[PATCH] D36849: [AMDGPU] Port of HSAIL inliner

Mon Aug 28 16:37:00 PDT 2017

rampitec added inline comments.

================
Comment at: lib/Target/AMDGPU/AMDGPUInline.cpp:30-32
+static cl::opt<int>
+HintThreshold("amdgpu-inlinehint-threshold", cl::Hidden, cl::init(12000),
+              cl::desc("Threshold for inlining functions with inline hint"));
----------------
arsenm wrote:
> We should avoid having a custom version of the exact same flag that the regular inliner uses. This would result in some surprises.
Stock inline hint threshold is only 44% higher than regular threshold. Here I have it 6 times higher.
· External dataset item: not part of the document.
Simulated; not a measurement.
{"formula": "LiVTeO6", "space_group": "P-31c", "property": "spin–orbit splittings at the band edges", "method": {"name": "r²SCAN with spin–orbit coupling", "program": "dft", "known_error": "In our tests on 11 semiconductors with no atom heavier than tellurium, r²SCAN's split-off energies were typically 5% under the measured ones (in Carrier and Wei, arXiv:cond-mat/0403409), while its gaps are usually too narrow, and its spin splittings have had only one test against measurement (Sakano et al., arXiv:1205.3005)."}, "notes": ["The bands, and so the gap, were made self-consistent with spin–orbit coupling, with no atom moved.", "The crystal has an inversion, which with time reversal keeps every level twofold, so no band's spins are split.", "Coordinates of k are in the reciprocal axes of the conventional cell.", "The remaining notes are on the crystal's structure and ground state.", "The gap in r²SCAN is typically 20 to 30% too narrow, by our tests."], "structure": {"cell": {"a": 5.03, "c": 9.363}, "sites": [["Li", "2b", 0, 0, 0], ["V", "2c", "1/3", "2/3", 0.25], ["Te", "2d", "2/3", "1/3", 0.25], ["O", "12i", 0.0068, 0.3745, 0.1383]], "relaxed_in": "r²SCAN", "starting_structure": "a calculated one from the Alexandria database"}, "values": {"r²SCAN_gap_without_the_coupling_eV": 1.77, "r²SCAN_gap_with_the_coupling_eV": 1.77, "valence_top_at": "near k = (0.18, 0.18, 0.07)", "conduction_bottom_at": "Γ", "valence_spin_splitting_meV": 0, "valence_spin_splitting_coefficient_α_eV_Å": 0, "conduction_spin_splitting_meV": 0, "conduction_spin_splitting_coefficient_α_eV_Å": 0}, "ground_state": {"method": "r²SCAN", "program": "dft", "energy_above_hull_meV_per_atom": 66, "magnetic_order": "none"}, "notes_on_the_results": {"notes": ["Without the coupling, neither edge is a threefold level that lies clear of the other bands, so no split-off energy is given."]}, "run_times": {"this_property": ["r²SCAN+SOC single point with band energies (18 atoms, 48 k-points, with a search for the band edges over many further k-points): 21 s on 16 vCPUs (Intel Xeon)."]}}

The exact number may and will change, but when I return 9 from getInliningThresholdMultiplier() and multiply hint by the very same number it still will be a very low number, far less than we would really like to have.

================
Comment at: lib/Target/AMDGPU/AMDGPUInline.cpp:123-124
+        Type *Ty = AI->getAllocatedType();
+        if (!Ty->isSized())
+          continue;
+        AllocaSize += DL.getTypeAllocSize(Ty);
----------------
arsenm wrote:
> I'm pretty sure you aren't allowed to alloca an unsized type, so this check isn't needed.
> 
> However you do need to check / skip dynamically sized allocas.
That was for opaque types which we do not use now, and we had allocas on them.

================
Comment at: lib/Target/AMDGPU/AMDGPUInline.cpp:166-174
+  if (!Callee || Callee->isDeclaration() || CS.isNoInline() ||
+      !TTI.areInlineCompatible(Caller, Callee))
+    return llvm::InlineCost::getNever();
+
+  if (CS.hasFnAttr(Attribute::AlwaysInline)) {
+    if (isInlineViable(*Callee))
+      return llvm::InlineCost::getAlways();
----------------
arsenm wrote:
> Call the base implementation and see if it says always or never first rather than reproducing the logic?
Base implementation is pure virtual. I could call llvm::getInlineCost() instead directly (it is called from SimpleInliner::getInlineCost() anyway) two times, but I want to avoid expensive CallAnalyzer.

================
Comment at: lib/Target/AMDGPU/AMDGPUInline.cpp:176-177
+
+  if (isWrapperOnlyCall(CS))
+    return llvm::InlineCost::getAlways();
+
----------------
arsenm wrote:
> Wrapper calls will (ignoring no inline) always be inlined by the stock inline heuristics, so †his shouldn't be necessary
That is unless we hit MaxBB, in which case we still want to inline it.

================
Comment at: lib/Target/AMDGPU/AMDGPUInline.cpp:180-182
+  size_t Size = Caller->size() + Callee->size() - 1;
+  if (MaxBB && Size > MaxBB)
+    return InlineCost::getNever();
----------------
arsenm wrote:
> This heuristic doesn't make any sense to me. Why does the block count matter? Just use the default cost.
That is to prevent huge compilation time of some programs. Not an ideal heuristic, but better than nothing.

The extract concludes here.